Few stories are truly original, and “A Star is Born” is no exception. First released in 1937 helmed by Janet Gaynor and Fredric March, retold again in 1954 with Judy Garland and James Mason, and reinvented in 1976 with Kris Kristofferson and Barbara Streisand, the plot is a familiar one – burned out artist past his peak meets fresh and hungry young artist waiting for her chance in the spotlight. Love grows, careers are resurrected, and a star is born. Yet, it is said that whenever a star is born, another must die.
So why reinvent the film a fourth time? Because the story never gets old.
Having watched clips of each of the previous films, I was surprised by my own (and others’) initial reaction to the trailer of the fourth reiteration. Not only was I shocked to hear the voice and raw grit coming out of Hollywood staple Bradley Cooper, but I didn’t even recognize the most stripped down and human representation I’ve ever seen of superstar Lady Gaga…until that moment she opened her mouth.
In a moment, I was on iTunes checking to see if the music is already up for pre-order, and quietly wishing for an acoustic album from the two.

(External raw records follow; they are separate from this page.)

DFT results

CuRu4 [Immm] (-2.4% (001) biaxial strain) was studied in r2SCAN meta-GGA, where its electronic density of states near the Fermi level (within about 0.2 eV) equals 0.945 states/eV per atom, its E(ε) − E(0) equals 29.36 meV atom⁻¹ and its average in-plane normal stress (+ tensile, − compressive) equals -15.06 GPa.
Cu3Se2 [R32] (pressure: 4 GPa) was studied in HISS, where its electronic density of states near the Fermi level (within about 0.2 eV) equals 0.434 states/eV per atom.
Within r2SCAN meta-GGA, Zr5In [Cmmm] (on the lattice of Ti5In) is found to have an electronic density of states near the Fermi level (within about 0.2 eV) of 0.867 states/eV per atom.
Ta6C [P-31m] was studied in HSEsol, where its electronic density of states near the Fermi level (within about 0.2 eV) equals 0.645 states/eV per atom.
IrSr2Ge [R3m] was studied in DFT-LDA, where its electronic density of states near the Fermi level (within about 0.2 eV) equals 0.799 states/eV per atom, its Hill shear modulus equals 9.23 GPa, its VRH Young's modulus equals 25.61 GPa, its c11 equals 94.97 GPa, its c12 equals 52.90 GPa and its c13 equals 16.24 GPa.
Within r2SCAN meta-GGA, FeLaO3 [Imma] (+0.8% (001) biaxial strain) is found to have an electronic density of states near the Fermi level (within about 0.2 eV) of 0.150 states/eV per atom, a spin polarization near the Fermi level of -28.67 %, a highest spin magnetic moment among all atomic sites of 4.048 μB, an E(ε) − E(0) of 1.247 meV atom⁻¹ and an average in-plane normal stress (+ tensile, − compressive) of 2.187 GPa. When unstrained FeLaO3 (Pnma) is measured, the ordered moment is 4.6 μB (for Fe).
FeRuSrP2 [I-4m2] was studied in GGA-PBEsol, where its electronic density of states near the Fermi level (within about 0.2 eV) equals 0.427 states/eV per atom.
Al2PtSc6 [P-62m] was studied in TASK, where its electronic density of states near the Fermi level (within about 0.2 eV) equals 1.055 states/eV per atom.
Within DFT-LDA, Fe2MnSi [Fm-3m] (+1.5% (001) biaxial strain) is found to have an electronic density of states near the Fermi level (within about 0.2 eV) of 0.910 states/eV per atom, a ⟨v_F⟩ of 1.429 10⁵ m/s, a spin polarization near the Fermi level of 93.97 %, a highest spin magnetic moment among all atomic sites of 2.292 μB, an E(ε) − E(0) of 1.312 meV atom⁻¹ and an average in-plane normal stress (+ tensile, − compressive) of 2.698 GPa.
CeSF [P4/nmm] was studied in OFR2 (remark: doubtful: the average over energy may be far from the value at the Fermi level itself, and can even change the other way), where its electronic density of states near the Fermi level (within about 0.2 eV) equals 1.586 states/eV per atom.
Al5Ni3Ti [Imm2] was studied in r2SCAN meta-GGA, where its electronic density of states near the Fermi level (within about 0.2 eV) equals 0.540 states/eV per atom.
Within AM05, SnIn2S [Pmn21] (using the In2SnSe cell parameters) is found to have an electronic density of states near the Fermi level (within about 0.2 eV) of 0.135 states/eV per atom.
Within r2SCAN meta-GGA, CdPt5 [Cmmm] is found to have an electronic density of states near the Fermi level (within about 0.2 eV) of 0.884 states/eV per atom.
Hf3B4 [Immm] (pressure: 5 GPa) was studied in HSEsol, where its electronic density of states near the Fermi level (within about 0.2 eV) equals 0.207 states/eV per atom.
Mo2NbS3Se3 [P3m1] (uniaxial strain ε = +1% along [1-100]) was studied in GFN1-xTB (tight binding) (remark: doubtful: it relaxed to a cell whose proportions differ from the given one's by over 8%), where its electronic density of states near the Fermi level (within about 0.2 eV) equals 0.514 states/eV per atom, its E(ε) − E(0) equals 0.682 meV atom⁻¹ and its uniaxial normal stress (compression negative) equals 1.152 GPa.
Sn4CuMnSc2 [Amm2] was studied in DFT-LDA, where its electronic density of states near the Fermi level (within about 0.2 eV) equals 0.573 states/eV per atom, its spin polarization near the Fermi level equals -0.16 % and its highest spin magnetic moment among all atomic sites equals 2.326 μB.
Within LDA+SOC, AlNi4U [F-43m] is found to have an electronic density of states near the Fermi level (within about 0.2 eV) of 1.286 states/eV per atom.
Hg2Cd2MgTe5 [C2/m] (pressure: 8 GPa) was studied in GGA-PBEsol, where its electronic density of states near the Fermi level (within about 0.2 eV) equals 0.387 states/eV per atom.
Within rSCAN, PdLi8 [I4/mmm] is found to have an electronic density of states near the Fermi level (within about 0.2 eV) of 0.360 states/eV per atom.
Within HSE06 hybrid DFT, TiSi [Cmmm] (uniaxial strain ε = +1% along [001]) is found to have an electronic density of states near the Fermi level (within about 0.2 eV) of 0.388 states/eV per atom, a ⟨v_F⟩ of 5.500 10⁵ m/s, an E(ε) − E(0) of 0.476 meV atom⁻¹ and a uniaxial normal stress (compression negative) of 1.257 GPa.
Nb3Cu [Cmmm] (on the lattice of V3Cu) was studied in AM05, where its electronic density of states near the Fermi level (within about 0.2 eV) equals 0.479 states/eV per atom and its ⟨v_F⟩ equals 6.148 10⁵ m/s.
Within HSE06 hybrid DFT, In5Pd [P4/mmm] (uniaxial strain ε = -0.75% along [110]) is found to have an electronic density of states near the Fermi level (within about 0.2 eV) of 0.348 states/eV per atom.
Within LAK, PdIr2Zr [P4/mmm] is found to have an electronic density of states near the Fermi level (within about 0.2 eV) of 0.658 states/eV per atom and a ⟨v_F⟩ of 4.691 10⁵ m/s.
SnAg2BaSi [I4mm] was studied in DFT-LDA, where its electronic density of states near the Fermi level (within about 0.2 eV) equals 0.368 states/eV per atom.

Between the evident on-screen chemistry, gritty singer/songwriter vibe, and epic vocals showcased in a brief clip, it is the evidence of a return to artistry in storytelling that has me excited for this film, set for a release date of October 5. Both actor and musical superstar take on a stripped down appearance and characters that lay all of their previous accolades aside.
In an interview between Cooper as leading man and director, and Lady Gaga as his leading lady and the aspiring star in the story, you could see a commitment to truly tell an authentic love story, nuanced by the real life trials of a life in the spotlight and the challenge of going from nowhere to the top of the charts without losing a soul in the process.
It’s this background that makes Lady Gaga’s approach what I would call extremely transparent and truthful. The list of musicians who have attempted to cross over into acting successfully is short. So many have become stars because of a strategic combination of voice and entertainment quality – a positive when on stage in front of screaming crowds. But behind the camera, it’s the subtle, authentic stewarding of the moment that creates a star.
After this film, I am predicting Lady Gaga will be added near to the top of that successful list. She is truly a revelation. Normally layered beneath heavy costumes and makeup, Gaga is sometimes remembered more for her entertainment value than her voice. This is not the case in “A Star is Born,” where the voice and the raw passion behind it is what steals the moment.
I have a feeling that this film will be an unexpected moment for the superstar, one in which another level of stardom for Gaga will be born – stripped down, raw, passionate, and authentic.
The casting of Cooper as the one to direct and lead his lady into this new experience seems to be a direct hit. Having seen him in a number of roles from slapstick to dramatic, this feels like a more authentic performance from Cooper, relying on nuance and soul rather than charm and humor to tell the story.
October 5 will determine if my estimations are true, but this movie and music fan is thrilled either way to see these two stars strip down to a level of artistry in storytelling that could bring this story to life for a whole new generation.